Search code examples
jsonshellunixjqcontrol-characters

Remove escape sequence characters like newline, tab and carriage return from JSON file


I have a JSON with 80+ fields. While extracting the message field in the below mentioned JSON file using jq, I'm getting newline characters and tab spaces. I want to remove the escape sequence characters and I have tried it using sed, but it did not work.

Sample JSON file:

{
"HOSTNAME":"server1.example",
"level":"WARN",
"level_value":30000,
"logger_name":"server1.example.adapter",
"content":{"message":"ERROR LALALLA\nERROR INFO NANANAN\tSOME MORE ERROR INFO\nBABABABABABBA\n BABABABA\t ABABBABAA\n\n BABABABAB\n\n"}
}

Can anyone help me on this?


Solution

  • A pure jq solution:

    $ jq -r '.content.message | gsub("[\\n\\t]"; "")' file.json
    ERROR LALALLAERROR INFO NANANANSOME MORE ERROR INFOBABABABABABBA BABABABA ABABBABAA BABABABAB
    

    If you want to keep the enlosing " characters, omit -r.

    Note: peak's helpful answer contains a generalized regular expression that matches all control characters in the ASCII and Latin-1 Unicode range by way of a Unicode category specifier, \p{Cc}. jq uses the Oniguruma regex engine.


    Other solutions, using an additional utility, such as sed and tr.

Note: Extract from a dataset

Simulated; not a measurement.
{"fragment": "Ru(C2H4)F4", "formula": "RuC2H4F4", "face": "Ru(0001)", "about": "Part of a network of reactions for the thermal atomic layer deposition of Ru on itself. The slab was cut from the crystal at rev-vdW-DF2's lattice (a = 2.711, c = 4.276 Å), and is 6.4 Å thick, with its lowest 50% of atoms held. In rev-vdW-DF2's tests of this slab with Cl, CO and an adatom, a finer k-mesh than the energies' moved an energy of adsorption by up to 0.01 eV (0.5%), a wider cell (where the site was the same) by 0.01 eV (0.6%), and more held layers by 0.07 eV (3.3%), where the percentages are of those energies' mean size.", "method": "Plane-wave PAW DFT. rev-vdW-DF2 made the structures and vibrations, from starts that learned potentials proposed, and r²SCAN+rVV10, optB88-vdW and RPBE are single points on those structures. optB88-vdW is close kin to rev-vdW-DF2, so their agreement shows little, and RPBE has no dispersion, so it binds large fragments too weakly. A star marks what is adsorbed. Each fragment is alone in its cell on a clean face, where a film that grows is crowded and rough. Energies are electronic, with no zero-point energy unless they say so. The slab is Ru64, with its lowest 32 atoms held, in a cell of 1.02 nm² by 25 Å, with a dipole correction. Its k-mesh is 2×2 shifted for structures and 3×3 shifted for energies, which are extrapolated from a Gaussian smearing of 0.2 eV. Each energy had a search for lower electronic states. rev-vdW-DF2's also tested for a magnet, and the other methods have spin only where it found one. Free molecules and solids were relaxed in rev-vdW-DF2 too, in cells and meshes of their own, and each method has one cutoff for them and the slab. Atoms count as bonded within 1.22 times the sum of their covalent radii plus 0.1 Å, and hollows of different stacking aren't told apart.", "search": "The learned potential PET-MAD relaxed 112 starts, which were made by docking it at random sites. It then tried 96 changes to the lowest. Another learned potential relaxed 144 more starts. DFT relaxed 5 of the proposed structures.", "known_errors": ["Against 9 binding energies of H, O and small molecules on Ru, Rh and Ir, derived from measurements, the mean absolute error was 0.33 eV (29% of the mean size) in rev-vdW-DF2, 0.49 (43%) in r²SCAN+rVV10, 0.33 (29%) in optB88-vdW and 0.29 (25%) in RPBE. In rev-vdW-DF2, all of them were too strong. RPBE's error is mostly that of NH₃ and two alkanes, which it binds too weakly or not at all. In rev-vdW-DF2, 7 differences between them of over 0.2 eV (0.61 on average) were 25% off, and 100% had the right sign. So rev-vdW-DF2 missed our pass mark (0.2 eV and 25%, with differences under 50% off and 85% right in sign). Trends between faces are barely tested. No measured case had a halogen, a precursor or a large ligand, or was on Mo or a compound.", "In all 26 whole reactions that were checked against tabulated enthalpies (of metal halides, carbonyls and RuO₄), all four methods put the way from the gaseous precursor to the film too far uphill, by a mean 1.6 to 1.9 eV a molecule (47% to 57% of the mean size). Their spread doesn't show this error, and how it's shared among the steps is unknown.", "A random 75 early fragments were searched again, about three times as hard and from another seed. In rev-vdW-DF2 that found a state over 0.1 eV lower (3% of a mean formation energy) in 6 of them, by at most 0.8 eV. The larger ones among them had had about 50 to 65 starts on PET-MAD, where later ones have 112."], "first_starts_that_became_something_else_on_PET-MAD": {"Ru(CH2CH)F4* + H*": 2, "RuH(CH2CH)F4*": 1, "Ru(C2H4)F3* + F*": 1}, "formation_energy_eV": {"reaction": "Ru(solid) + 2 CH4(g) + 4 HF(g) → Ru(C2H4)F4* + 4 H2(g)", "rev-vdW-DF2": 1.18, "r²SCAN+rVV10": 0.48, "optB88-vdW": 0.7, "RPBE": 2.93, "range": "2.45 eV, 185% of their mean size (0.70 eV without RPBE)", "signs": "agree"}, "in_rev-vdW-DF2": {"bonded": "Ru to 2 Ru; F to 1 Ru (×4)", "bonds_to_the_slab_Å": {"Ru1–Ru(s)": [2.63, 2.63], "F8–Ru(s)": [2.08], "F9–Ru(s)": [2.16], "F10–Ru(s)": [2.08], "F11–Ru(s)": [2.16]}, "own_bonds_Å": {"Ru1–C2": 2.19, "Ru1–C5": 2.18, "C2–C5": 1.4, "Ru1–F8": 2.07, "Ru1–F9": 2.02, "Ru1–F10": 2.06, "Ru1–F11": 2.02}, "bader_charge_e": -1.25, "bader_charges_e": {"Ru1": 1.19, "C2": -0.09, "C5": -0.09, "F8": -0.62, "F9": -0.62, "F10": -0.62, "F11": -0.62}, "work_function_eV": {"clean": 5.3, "with_it": 4.96}, "d_band_centre_of_the_bonded_atoms_when_clean_eV": -1.46, "largest_move_of_a_slab_atom_Å": 0.13, "wavenumbers_cm-1": "57 64 74 92 122 128 146 165 192 205 260 285 340 372 376 391 401 447 460 466 645 798 914 947 951 1185 1240 1416 1498 3037 3040 3115 3137", "structure_Å": "Ru1 0.00 0.00 2.26; C2 0.61 -0.33 4.34; H3 1.54 0.21 4.47; H4 0.66 -1.42 4.47; C5 -0.62 0.33 4.33; H6 -0.67 1.41 4.46; H7 -1.55 -0.22 4.46; F8 -1.78 1.03 2.08; F9 -1.02 -1.74 2.16; F10 1.78 -1.03 2.08; F11 0.99 1.75 2.16; Ru(s) -0.76 -1.24 0.07; Ru(s) 0.69 1.28 0.07; Ru(s) -2.05 1.19 0.02; Ru(s) 2.04 -1.18 0.02"}, "doubts": ["Some of these results are doubtful; see the notes after them."], "notes_on_the_results": {"doubts": ["In DFT 3 of its 5 starts didn't stay whole, and the lowest of those became Ru(C2H4)F3* + F*, so this minimum may be a high and short-lived one, whose energy is no guide to how strongly the face binds it."]}, "run_times": ["a search for a fragment's poses with the learned potential PET-MAD (75 atoms): 484 s on 16 vCPUs (AMD EPYC).", "relaxations with a learned potential, and not DFT (75 atoms): 25 s on one shared H100.", "rev-vdW-DF2 relaxation of a slab, 6 runs (64 to 75 atoms): 29 to 435 s each on 16 vCPUs (AMD EPYC, Intel Xeon).", "rev-vdW-DF2 single point on a slab, with a search for lower electronic states, 3 runs (64 to 75 atoms): 18 to 982 s each on 16 vCPUs (AMD EPYC, Intel Xeon).", "r²SCAN+rVV10 single point on a slab, with a search for lower electronic states, 2 runs (64 to 75 atoms): 115 to 186 s each on 16 vCPUs (AMD EPYC).", "optB88-vdW single point on a slab, with a search for lower electronic states, 2 runs (64 to 75 atoms): 35 to 115 s each on 16 vCPUs (AMD EPYC, Intel Xeon).", "RPBE single point on a slab, with a search for lower electronic states, 2 runs (64 to 75 atoms): 31 to 51 s each on 16 vCPUs (AMD EPYC).", "rev-vdW-DF2 force constants of an adsorbate by finite differences in the DFT code, 2 runs (75 atoms): 734 to 888 s each on 16 vCPUs (Intel Xeon)."]}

    Using sed to unconditionally remove escape sequences \n and t:

    $ jq '.content.message' file.json | sed 's/\\[tn]//g'
    "ERROR LALALLAERROR INFO NANANANSOME MORE ERROR INFOBABABABABABBA BABABABA ABABBABAA BABABABAB"
    

    Note that the enclosing " are still there, however. To remove them, add another substitution to the sed command:

    $ jq '.content.message' file.json | sed 's/\\[tn]//g; s/"\(.*\)"/\1/'
    ERROR LALALLAERROR INFO NANANANSOME MORE ERROR INFOBABABABABABBA BABABABA ABABBABAA BABABABAB
    

    A simpler option that also removes the enclosing " (note: output has no trailing \n):

    $ jq -r '.content.message' file.json | tr -d '\n\t'
    ERROR LALALLAERROR INFO NANANANSOME MORE ERROR INFOBABABABABABBA BABABABA ABABBABAA BABABABAB
    

    Note how -r is used to make jq interpolate the string (expanding the \n and \t sequences), which are then removed - as literals - by tr.